We’ve all heard many photographers talk about storytelling in their photography. How many YT videos can you find on the subject? It’s become such accepted wisdom in the creative world that questioning it feels almost heretical. But when we look at it closely, it doesn’t make sense, and it’s all about how we actually experience photographs.

Are these stories?

It does sound like clickbait, but hear me out, I’m seriously struggling with this idea of photographs telling stories.

For clarity, I concentrate here on individual photographs. Not monographs, not projects, not series. These would move closer to movie-making in terms of communication.

The first issue is the word “tell.” When photographers claim their work tells stories, they’re suggesting a level of control that simply doesn’t exist. I can compose, light, and frame with surgical precision, but the moment someone else looks at my photograph, it becomes theirs. Their childhood memories, current anxieties, cultural background, and whether they’ve had their morning coffee all shape what they see. I’m not telling them anything; I’m offering raw material for their own mental construction project.

This isn’t some abstract philosophical point. We’ve all seen the same image provoke radically different responses in different viewers. A photograph intended as hopeful can strike someone as melancholy. What one sees as strength, can be interpreted as vulnerability by someone else. The image hasn’t changed, but the story supposedly being “told” has completely transformed. If I were truly telling a story, wouldn’t it remain consistent?

If you compare to a book for example, the author has much more control and if it’s written well, the message, the sensations, the feelings conveyed by the author are experienced by the reader as intended.

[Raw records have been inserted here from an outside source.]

Calculated properties

Sc₄ZrRu₅ in P4/mmm, (110) face, t_film = 6.8 Å
functional: DFT-r2SCAN
near-Fermi-level density of states (DOS, window half-width ≈ 0.2 eV): 1.050 states/eV per atom

scandium nickel borocarbide in I4/mmm
functional: DFT-HSE06
near-Fermi-level density of states (DOS, window half-width ≈ 0.2 eV): 0.432 states/eV per atom

BaAg, (010)-oriented slab, around 10 Å in thickness
functional: DFT-r2SCAN
near-Fermi-level density of states (DOS, window half-width ≈ 0.2 eV): 0.677 states/eV per atom

LaIrRhSnP in P4/nmm, (100) surface, 8.2 Å film
functional: DFT-HSE06
near-Fermi-level density of states (DOS, window half-width ≈ 0.2 eV): 0.443 states/eV per atom

Cu₂ZnAl₂ in Pmmn
functional: DFT-PBEsol
near-Fermi-level density of states (DOS, window half-width ≈ 0.2 eV): 0.231 states/eV per atom
arithmetic mean of the Voigt and Reuss shear moduli: 52.34 GPa
Hill-averaged Young's modulus: 136.1 GPa
ν_H: 0.300
longitudinal acoustic velocity (polycrystalline average): 5.656 km/s
transverse elastic wave velocity in the polycrystal: 3.022 km/s

YCo₂Ge₂ in P4/nmm, (100) face, t_film = 4.0 Å
functional: r2SCAN+rVV10
remark: doubtful
near-Fermi-level density of states (DOS, window half-width ≈ 0.2 eV): 0.857 states/eV per atom

HfTi2C3 in I4/mmm, (100) surface, 9.4 Å film
functional: DFT-HSE06
near-Fermi-level density of states (DOS, window half-width ≈ 0.2 eV): 0.232 states/eV per atom

Sc₃Se, (001)-oriented slab, thickness ≈ 8 Å, In substituted for the outermost Sc
functional: mBEEF
near-Fermi-level density of states (DOS, window half-width ≈ 0.2 eV): 0.685 states/eV per atom

Zr₂Nb₂C₃ in C2/m, (001) face, t_film = 10.7 Å
functional: DFT-PBEsol
near-Fermi-level density of states (DOS, window half-width ≈ 0.2 eV): 0.642 states/eV per atom

ordered Hf₀.₂₅Zr₀.₅Ti₀.₂₅N in P6̄m2
functional: r2SCAN+SOC
near-Fermi-level density of states (DOS, window half-width ≈ 0.2 eV): 0.285 states/eV per atom

Au2AgZn in R-3m, (10-10) surface, 8.4 Å film
functional: DFT-PBEsol
remark: doubtful: the cells may differ in a second way, such as a distortion that only some of them made, so their differences needn't come from the stated change
near-Fermi-level density of states (DOS, window half-width ≈ 0.2 eV): 0.276 states/eV per atom

MgZr₃Rh₄ in R3̄m
functional: HSE03
near-Fermi-level density of states (DOS, window half-width ≈ 0.2 eV): 0.675 states/eV per atom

DFT results

r2SCAN+SOC run on CoHf₆N₂Zn₅ (space group R3̄m), far pair (remark: doubtful: it includes the strain energy of another functional's geometry) finished: pair association energy (negative favors association) = -0.138 eV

Calculated properties

- La2ScTa [Pmm2]: SCAN (remark: doubtful: it includes the strain energy of another functional's geometry) enthalpy of formation 0.5 eV atom⁻¹
- Mg2SiO4 [P-3m1], started as P-3m1: SevenNet-l3i5 (machine-learned potential) enthalpy of formation -2.8 eV atom⁻¹; vs measured: Mg2SiO4 (olivine, Pnma): formation enthalpy -508.2 kcal/mol (298 K)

| compound | space group | system | method | result |
|---|---|---|---|---|
| YNi5 | P6/mmm | - | r2SCAN meta-GGA | DOS near EF (about ±0.4 eV) 0.887 states/eV per atom; degree of spin polarisation around EF -53.22 %; highest spin magnetic moment among all atomic sites 0.526 μ_B |
| TaMoN2 | Pmm2 | neutral O interstitial, 32-atom cell, from the pure elements | DFT (PBE) | ΔEf 3.88 eV |
| tetragonal CeIr2Si2 | I4/mmm, #139 | (100) surface, 8.1 Å thin film | DFT (PBEsol) | mean nearest-neighbour distance 2.492 Å; slab thickness d between the centres of the outermost atoms 6.552 Å; closest atom–atom distance 2.325 Å |
| Ga4Al4P5As3 | Cm | C substituting for P (site 2 of 5), 1 in 10 | r2SCAN meta-GGA | lattice constant a 25.58 Å; unit cell dimension b 3.864 Å; cell length c 6.701 Å; average distance from the impurity site to the 4 nearest atoms 2.034 Å; volumetric strain based on volume per atom -3.131 % |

| compound | space group | theory | theoretical band gap [eV] |
|---|---|---|---|
| tetragonal Zn3SSe2 | I-4m2 | PBEsol+D3(BJ) | 1.4 |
Calculated properties

Crystal  Symmetry  Case  Method  Remark  Result
CrInCs2I5Cl  I4mm, #107  -  PBEsol  not the ground state; doubtful: the cell and its end members may not have kept one structure  formation energy referenced to the Fm-3m phases of Cs2InCrCl6 and Cs2InCrI6 7.173 meV per atom
IrBa4S6  R-3c, #167  -  MACE-MPA-0 (machine-learned potential)  -  ΔEf -1.55 eV atom⁻¹
Sc2SbBi  Pbcm, #57  -  HSE12s  -  near-Fermi-level density of states (DOS, window half-width ≈ 0.4 eV) 0.169 states/eV per atom
InAlO3  Cmc21  -  r2SCAN  -  hole effective mass (harmonic mean over directions) 1.743 m₀
orthorhombic iridium monosilicide(010)  -  film 8.1 angstroms in thickness  vdW-DF3-opt1  -  near-Fermi-level density of states (DOS, window half-width ≈ 0.2 eV) 0.470 states/eV per atom
Cr2ScTe4(001)  C2/m, #12  film 18.4 angstroms in thickness  r2SCAN  -  work function φ 5.08 eV
Ta3Mo4  -  (001) film, about 11 Å thick ({100} on the underlying cubic axes), with W for the outermost Mo  LDA  -  work function φ 4.51 eV
NbTi5C2N4  P3m1, #156  neutral antisite niobium on the titanium sublattice (site 4 of 5), 48-atom host supercell  r2SCAN  -  mean outward relaxation of the nearest neighbours around the defect 0.042 Å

Computed values

r2SCAN meta-GGA predicts that tetragonal ordered ScP0.5As0.5 (space group P4/mmm, no. 123) has a lattice constant a of 3.818 Å and a unit-cell parameter c of 5.399 Å.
{"compound": "RuIO6", "space_group": "R-3", "method": "DFT-r2SCAN", "density [g/cm³]": 5.99, "energy above competing phases [meV/atom]": 110, "cohesive energy [eV/atom]": 3.52}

DFT results

Calculations on In<sub>4</sub>PdLa (Cmcm) with DFT (PBEsol) yield an electronic DOS in a window of about ±0.4 eV centered on the Fermi energy of 0.372 states/eV per atom, a Voigt–Reuss–Hill shear modulus of 32.90 GPa, a Young's modulus (Voigt–Reuss–Hill average) of 86.00 GPa, a VRH Poisson's ratio of 0.307, a polycrystalline longitudinal sound velocity of 3.763 km/s and a polycrystalline transverse sound velocity of 1.986 km/s. Calculations on a neutral Ca vacancy in CsCl-type CaPd (Pm-3m) (32-atom cell) with DFT (r2SCAN) yield an electronic DOS in a window of about ±0.4 eV centered on the Fermi energy of 0.376 states/eV per atom. With MS0, we obtain for Y5RhAu4 (P4/mmm) an electronic DOS in a window of about ±0.4 eV centered on the Fermi energy of 0.578 states/eV per atom. With DFT (r2SCAN), we obtain for N<sub>O</sub> (next to 1 Ir and 1 W) in IrWNbO<sub>9</sub> (P3) (1 out of 27) an electronic DOS in a window of about ±0.4 eV centered on the Fermi energy of 0.289 states/eV per atom. Calculations on V<sub>Rh</sub> (q = 0) in Rh<sub>2</sub>CaBaGe<sub>2</sub> (P4mm) (24-atom host supercell) with DFT-LDA yield an electronic DOS in a window of about ±0.4 eV centered on the Fermi energy of 0.615 states/eV per atom. With hybrid DFT (HSE06), we obtain for Sr3Sn4Sb (I4/mcm) an electronic DOS in a window of about ±0.4 eV centered on the Fermi energy of 0.430 states/eV per atom. Calculations on a neutral Pt vacancy in YPt2Zn (P4/mmm) (32-atom cell) with DFT (r2SCAN) yield an electronic DOS in a window of about ±0.4 eV centered on the Fermi energy of 0.269 states/eV per atom. Calculations on Ta2Ru3 (I4/mmm) with DFT (r2SCAN) yield an electronic DOS in a window of about ±0.4 eV centered on the Fermi energy of 0.616 states/eV per atom.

r2SCAN+rVV10 with independent particles and HSE06's gap, at 589 nm gives PbF₄ (No. 141) (gap: HSE06, wavelength: 589, thickness: 500) a n at 589 nm of 1.77 and an optical birefringence at 589 nm of 0.065.
r2SCAN+rVV10 with independent particles and HSE06's gap, at 589 nm predicts that Tl₃TaS₄ (No. 217) (gap: HSE06, wavelength: 589, thickness: 500) has a n at 589 nm of 2.81 and an optical birefringence at 589 nm of 0.000.
r2SCAN+D3 with independent particles and HSE06's gap, at 589 nm gives HfTi₂N₃Br₃ (No. 59) (gap: HSE06, wavelength: 589, thickness: 500) a n at 589 nm of 2.80 and an optical birefringence at 589 nm of 0.708.
r2SCAN+D4 with independent particles and HSE06's gap, at 589 nm predicts that ScTeI (No. 59) (gap: HSE06, wavelength: 589, thickness: 500) has a n at 589 nm of 3.25 and an optical birefringence at 589 nm of 0.685.
r2SCAN+rVV10 with independent particles and HSE06's gap, at 589 nm predicts that Li₄Ca₃V₂N₆ (No. 12) (gap: HSE06, wavelength: 589, thickness: 500) has a n at 589 nm of 2.72 and an optical birefringence at 589 nm of 0.419.
r2SCAN+D4 with independent particles and HSE06's gap, at 589 nm gives GeSeS (Pm) (gap: HSE06, wavelength: 589, thickness: 500) a n at 589 nm of 2.70 and an optical birefringence at 589 nm of 0.042.
r2SCAN+rVV10 with independent particles and HSE06's gap, at 589 nm gives NaLiBe₂As₂ (No. 129) (gap: HSE06, wavelength: 589, thickness: 500) a n at 589 nm of 3.11 and an optical birefringence at 589 nm of 0.161.
an independent-particle absorption spectrum (r2SCAN+rVV10, shifted to HSE06's gap) predicts that K2Ta3Cl9 (C2/m) (gap: HSE06, wavelength: 589, thickness: 500) has a n at 589 nm of 3.70.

The second word, “story,” presents an even larger problem. Stories require sequence, causation, development over time. They need context, background, consequence. A photograph captures perhaps 1/60th of a second, frozen and stripped of everything that came before or after. It’s like claiming a single word can tell a novel.

Look at any famous “storytelling” photograph. Take Dorothea Lange’s “Migrant Mother.” We call it powerful storytelling, but what story does it actually contain? Without the caption, without historical context, without knowing it was taken during the Great Depression, it’s simply a woman with children. The story exists in our collective knowledge about that era, not in the pixels themselves. Lange’s genius lay in recognising a powerful moment, but the story requires everything we bring to the image from outside its borders.

This realisation liberates rather than diminishes photography. Once we stop pretending photographs tell stories, we can appreciate what they actually do, which is far more subtle and arguably more powerful. They create spaces for stories to emerge. They offer fragments that viewers complete with their own experiences and imagination.

The best photographs don’t tell; they suggest. They don’t narrate; they provoke. They create “narrative gaps” that viewers instinctively fill. This collaborative process between image-maker and viewer produces something that can’t be controlled.

In a sense, photography create incomplete canvases upon which viewers project their psyche, not finished and sealed vessels, ready for consumption as-is. In that sense, photography is story seeding, not storytelling.

Understanding this changes how we approach both making and viewing photographs. As creators, it frees us from the impossible task of controlling interpretation and allows us to focus on creating compelling visual starting points. As viewers, it reminds us that our response to an image says as much about us as it does about the photographer’s intent.